Actually, I was already using the AD&D Monster Manual, but I equated "Advanced" (as printed in bold right on the front) with Expert.  And, yes, I did consider myself an "advanced" DM...hadn't I pretty much memorized the Cook expert book (a lot easier to do when it's under 70 pages long)?  

As I may have mentioned earlier, there are several pit falls inherent in being a "self-taught" Dungeon Master.

Yes, yes, I'd already encountered some crazy rules in the Monster Manual (I pretty much ignored Magic Resistance), but it just never occurred to me that I might be playing with a completely different rule set.  Until this particular module.

I may have actually already suspected that "Advanced" and "Expert" were different, but it was confirmed one day after soccer practice (must have been about 11 years old) when my friend Matt, brought me a copy of N1: Against the Cult of the Reptile God. Matt had been playing D&D with me for awhile now (we had met in Little League circa age 9 and he had moved to my school age 10).  I was the established DM of our group of friends and he wanted to know if I had this module so I could run it.

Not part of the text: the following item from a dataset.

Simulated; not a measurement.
{"formula": "La3Te4", "space_group": "I-43d", "property": "relaxed structure and ground state", "method": {"name": "r²SCANh", "program": "dft", "in_general": "The crystal is relaxed with density functional theory in a plane-wave PAW code, using r²SCANh, a hybrid of r²SCAN with a tenth of exact exchange, with spin. DFT starts from a learned potential's guess (PET-MAD or PET-OMat) where that lies near the starting structure, and from the starting structure too where the guess goes far. A few collinear magnetic orders are tried wherever a moment survives, and the relaxation keeps the starting symmetry unless such an order lowers it. All this is at 0 K, for perfectly ordered crystals, without zero-point energy, spin–orbit coupling, a Hubbard U or long-range dispersion forces. Here r²SCAN relaxes each crystal first and searches its magnetic orders. r²SCANh then relaxes it again on a coarser k-mesh, and its energy is corrected to the usual mesh by the change that r²SCAN shows between the two. That leaves an error of about 2 meV per atom in an insulator, and up to 20 in a metal. Where both functionals give a crystal no moments and a gap of over 0.15 eV, and r²SCAN shows that the coarser mesh displaces its structure, that is corrected in the same way."}, "notes": ["r²SCANh began from r²SCAN's result, and ran on a coarser k-mesh. Its energy is corrected to the usual mesh by the change that r²SCAN shows between the two, which in a metal leaves it uncertain by 5 to 20 meV per atom."], "values": {"volume_Å3_per_atom": 32.6, "density_g_per_cm3": 6.75, "formation_energy_eV_per_atom": -1.918, "band_gap_eV": 0.0, "magnetic_order": "none"}, "structure": {"cell": {"a": 9.701}, "sites": [["La", "12a", 0.375, 0, 0.25], ["Te", "16c", 0.075, 0.075, 0.075]], "relaxed_in": "r²SCANh", "starting_structure": "a measured one from the Crystallography Open Database", "before_relaxation": {"space_group": "I-43d", "cell": {"a": 9.619}, "sites": [["La", "12a", 0.375, 0, 0.25], ["Te", "16c", 0.083, 0.083, 0.083]]}}, "measured": ["Measured at an unlisted temperature: a = 9.619 Å (Inorganic Materials (USSR) 1, 943, 1965; COD 1537887). The relaxed volume is 2.6% larger. In the measured cell, the relaxed fractional coordinates put every atom within 0.14 Å of its measured place."], "notes_on_the_results": {"notes": ["Relaxed La₃Te₄: space group I-43d, 14 atoms in the primitive cell, 32.60 Å³ per atom, 6.75 g/cm³", "Neighbours: La has 8 Te (4 at 3.27 and 4 at 3.45 Å). Te has 6 La (3 at 3.27 and 3 at 3.45 Å).", "DFT ends in this structure both from the starting structure and from a learned potential's guess.", "Formation energy: −1.918 eV per atom, from double hcp La (space group P6_3/mmc) and trigonal Te (space group P3_121).", "Magnetism: no moments. No lower state with moments came from a search in r²SCAN. r²SCANh wasn't started with opposed spins, with which it often opens a gap in a salt whose d levels are partly filled. So such a state may lie lower.", "r²SCAN had relaxed the crystal to 32.74 Å³ per atom.", "Band gap (r²SCANh): none, so it is a metal."]}, "run_times": {"this_calculation": ["r²SCAN single point, 11 runs (14 atoms): from 10 s (5×5×5 k-mesh, light settings) to 23 s (6×6×6 k-mesh) on 4 vCPUs, summing to 3.0 min.", "r²SCAN single point, 4 runs (spin-polarised, light settings): from 22 s (14 atoms, 5×5×5 k-mesh) to 46 s (28 atoms, 54 k-points) on 16 vCPUs, summing to 2.2 min.", "r²SCAN relaxation (14 atoms, 5×5×5 k-mesh, 4 steps): 10 s on 16 vCPUs (AMD EPYC).", "r²SCAN relaxation (14 atoms, 32 k-points, 4 steps): 12 s on 4 vCPUs (AMD EPYC).", "r²SCAN+U single point, 11 runs (14 atoms): from 11 s (3×3×3 k-mesh, spin-polarised, light settings) to 32 s (128 k-points, spin-polarised, light settings) on 4 vCPUs, summing to 3.3 min.", "r²SCAN+U single point, 9 runs (spin-polarised): from 19 s (14 atoms, 5×5×5 k-mesh, light settings) to 3.6 min (28 atoms, 64 k-points, light settings) on 16 vCPUs, summing to 7.8 min.", "r²SCANh relaxation (14 atoms, 3×3×3 k-mesh, 4 steps): 2.4 min on 16 vCPUs (AMD EPYC).", "Together these used 3.8 vCPU-hours."]}}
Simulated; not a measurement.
{"fragment": "cyclo[C(CH2CH3)CHCH(O)CHCHCH]", "formula": "C8H10O", "face": "Mo(111)", "about": "Part of a network of reactions for the thermal atomic layer deposition of Mo on itself. The slab was cut from the crystal at rev-vdW-DF2's lattice (a = 3.149 Å), and is 9.7 Å thick, with its lowest 50% of atoms held. In rev-vdW-DF2 its surface energy is 8% above that of the lowest face that was tried, (110). In rev-vdW-DF2's tests of this slab with Cl, CO and an adatom, a finer k-mesh than the energies' moved an energy of adsorption by up to 0.03 eV (1.5%), a wider cell (where the site was the same) by 0.010 eV (0.6%), and more held layers by 0.06 eV (3.7%), where the percentages are of those energies' mean size.", "method": "Plane-wave PAW DFT. rev-vdW-DF2 made the structures and vibrations, from starts that learned potentials proposed, and r²SCAN+rVV10, optB88-vdW and RPBE are single points on those structures. optB88-vdW is close kin to rev-vdW-DF2, so their agreement shows little, and RPBE has no dispersion, so it binds large fragments too weakly. A star marks what is adsorbed. Each fragment is alone in its cell on a clean face, where a film that grows is crowded and rough. Energies are electronic, with no zero-point energy unless they say so. The slab is Mo84, with its lowest 42 atoms held, in a cell of 1.20 nm² by 27.5 Å, with a dipole correction. Its k-mesh is 2×2 shifted for structures and 3×3 shifted for energies, which are extrapolated from a Gaussian smearing of 0.2 eV. Each energy had a search for lower electronic states. rev-vdW-DF2's also tested for a magnet, and the other methods have spin only where it found one. Free molecules and solids were relaxed in rev-vdW-DF2 too, in cells and meshes of their own, and each method has one cutoff for them and the slab. Atoms count as bonded within 1.22 times the sum of their covalent radii plus 0.1 Å, and hollows of different stacking aren't told apart.", "search": "The learned potential PET-MAD relaxed 112 starts, which were made by docking it at random sites. It then tried 96 changes to the lowest. Another learned potential relaxed 144 more starts. DFT relaxed 5 of the proposed structures.", "known_errors": ["Against 9 binding energies of H, O and small molecules on Ru, Rh and Ir, derived from measurements, the mean absolute error was 0.33 eV (29% of the mean size) in rev-vdW-DF2, 0.49 (43%) in r²SCAN+rVV10, 0.33 (29%) in optB88-vdW and 0.29 (25%) in RPBE. In rev-vdW-DF2, all of them were too strong. RPBE's error is mostly that of NH₃ and two alkanes, which it binds too weakly or not at all. In rev-vdW-DF2, 7 differences between them of over 0.2 eV (0.61 on average) were 25% off, and 100% had the right sign. So rev-vdW-DF2 missed our pass mark (0.2 eV and 25%, with differences under 50% off and 85% right in sign). Trends between faces are barely tested. No measured case had a halogen, a precursor or a large ligand, or was on Mo or a compound.", "A random 75 early fragments were searched again, about three times as hard and from another seed. In rev-vdW-DF2 that found a state over 0.1 eV lower (3% of a mean formation energy) in 6 of them, by at most 0.8 eV. The larger ones among them had had about 50 to 65 starts on PET-MAD, where later ones have 112."], "first_starts_that_became_something_else_on_PET-MAD": {"cyclo[C(CH2CH3)CHC(O)CHCHCH]* + H*": 21, "CH3CH2C(CH)CHCHCHCHO*": 3, "PhEt* + O*": 2, "CHCHCHC(CH2CH3)CHCHO*": 2, "others": 5}, "formation_energy_eV": {"reaction": "8 CH4(g) + H2O(g) → cyclo[C(CH2CH3)CHCH(O)CHCHCH]* + 12 H2(g)", "rev-vdW-DF2": 5.27, "r²SCAN+rVV10": 5.93, "optB88-vdW": 5.27, "RPBE": 8.51, "range": "3.24 eV, 52% of their mean size (0.66 eV without RPBE)", "signs": "agree"}, "in_rev-vdW-DF2": {"bonded": "C to 2 Mo (×3); C to 1 Mo (×2); O to 2 Mo", "bonds_to_the_slab_Å": {"C8–Mo(s)": [2.44, 2.66], "C9–Mo(s)": [2.18], "C11–Mo(s)": [2.41, 2.61], "C13–Mo(s)": [2.29], "O17–Mo(s)": [2.12, 2.15], "C18–Mo(s)": [2.32, 2.46]}, "own_bonds_Å": {"C1–C5": 1.53, "C5–C8": 1.52, "C8–C9": 1.44, "C9–C11": 1.44, "C11–C13": 1.49, "C13–C15": 1.54, "C15–O17": 1.46, "C8–C18": 1.48, "C15–C18": 1.54}, "bader_charge_e": -1.79, "bader_charges_e": {"C1": 0.03, "C5": 0.06, "C8": -0.17, "C9": -0.21, "C11": -0.22, "C13": -0.29, "C15": 0.46, "O17": -1.08, "C18": -0.33}, "work_function_eV": {"clean": 4.27, "with_it": 3.72}, "d_band_centre_of_the_bonded_atoms_when_clean_eV": -0.15, "largest_move_of_a_slab_atom_Å": 0.16, "wavenumbers_cm-1": "71 88 117 138 169 185 214 245 310 322 346 380 440 465 469 478 573 587 675 700 773 788 815 851 879 914 923 945 971 1014 1035 1060 1111 1126 1161 1213 1233 1235 1250 1274 1299 1325 1354 1380 1390 1440 1445 2690 2713 2782 2830 2944 2960 3008 3011 3023 3037", "poses_and_their_eV_above_it_on_the_structures_mesh": [["C to 2 Mo (×3); C to 1 Mo (×2); O to 2 Mo", 0.0], ["C to 1 Mo (×2); C to 2 Mo (×3); O to 2 Mo", 0.03], ["C to 1 Mo (×2); C to 2 Mo (×3); O to 2 Mo", 0.11], ["C to 1 Mo (×3); C to 2 Mo (×3); O to 2 Mo", 0.2]], "structure_Å": "C1 0.00 0.00 4.06; H2 0.33 -0.95 4.50; H3 -1.08 0.09 4.24; H4 0.50 0.82 4.60; C5 0.33 0.06 2.57; H6 -0.15 -0.83 2.09; H7 1.42 -0.06 2.40; C8 -0.16 1.32 1.89; C9 0.53 2.54 2.21; H10 1.48 2.48 2.75; C11 0.04 3.84 1.80; H12 0.59 4.69 2.21; C13 -1.42 4.04 1.55; H14 -1.76 4.89 2.20; C15 -2.25 2.79 1.90; H16 -2.43 2.83 3.00; O17 -3.57 2.76 1.29; C18 -1.61 1.42 1.59; H19 -2.16 0.64 2.16; Mo(s) -0.82 0.60 -0.58; Mo(s) 1.02 2.46 0.09; Mo(s) 0.05 4.84 -0.60; Mo(s) -2.46 5.41 0.03; Mo(s) -4.16 3.45 -0.66; Mo(s) -3.31 1.06 0.06"}, "run_times": ["a search for a fragment's poses with the learned potential PET-MAD (103 atoms): 858 s on 16 vCPUs (AMD EPYC).", "relaxations with a learned potential, and not DFT (103 atoms): 27 s on one shared H100.", "rev-vdW-DF2 relaxation of a slab, 6 runs (84 to 103 atoms): 71 to 321 s each on 16 vCPUs (AMD EPYC, Intel Xeon).", "rev-vdW-DF2 single point on a slab, with a search for lower electronic states, 3 runs (84 to 103 atoms): 73 to 595 s each on 16 vCPUs (AMD EPYC, Intel Xeon).", "r²SCAN+rVV10 single point on a slab, with a search for lower electronic states, 2 runs (84 to 103 atoms): 220 to 575 s each on 16 vCPUs (AMD EPYC, Intel Xeon).", "optB88-vdW single point on a slab, with a search for lower electronic states, 2 runs (84 to 103 atoms): 70 to 100 s each on 16 vCPUs (AMD EPYC).", "RPBE single point on a slab, with a search for lower electronic states, 2 runs (84 to 103 atoms): 80 to 92 s each on 16 vCPUs (AMD EPYC).", "rev-vdW-DF2 force constants of an adsorbate by finite differences in the DFT code, 4 runs (103 atoms): 715 to 2,806 s each on 16 vCPUs (AMD EPYC, Intel Xeon)."]}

Matt was an "expert" player himself, having a Name level cleric with a good squad of devoted heavy cavalry guarding his stronghold (clerics always had it easy when it came to setting up shop...one of the few rewards for being the party healer, I suppose).  But he was no DM and no module buff.  While I was always eager to get my hands on a new module (not having a lot of ready spending money myself), I was displeased to note that the module was intended for low level characters (the N series being for "Novice," the adventure was for characters levels 2-4).  All the players in my campaign were far beyond the module specifications.

Still, I wasn't about to look a gift horse in the mouth, and I eagerly thumbed through the adventure...to find a bunch of weird stuff in it!  Half-elves? "Long" swords? "Ring" mail?! What the hell was all this?!

The mixing of the various classes and races (some of the NPCs were elven thieves or some such) was the dead giveaway that all was not cool in my D&D world.  I was disconcerted (not having ready cash for modules, I certainly didn't have the allowance to spend on new game books), and yet thrilled at the prospect...it was like a whole new gaming vista had been opened up to me; one that I truly had not known even existed.

It was shortly thereafter that I received my first DMG and my first PHB.  The first was a gift courtesy of my aunt's boyfriend(?!) who was a gamer himself, and just a generous soul.  Of course, he played 1st edition Dragon Quest, not D&D, so for him it probably wasn't much of a sacrifice.  The PHB had an illustration of Ringlerun on the cover and I got it either for my birthday or Christmas, I believe (shortly around the end of soccer season, so not too much time had passed).  Little did I know that the next four years or so would be the most intense role-playing of my young life.

We never did run N1; in fact, I never borrowed it, never finished reading it...too bad, really.  N2: The Forest Oracle was a pretty good adventure.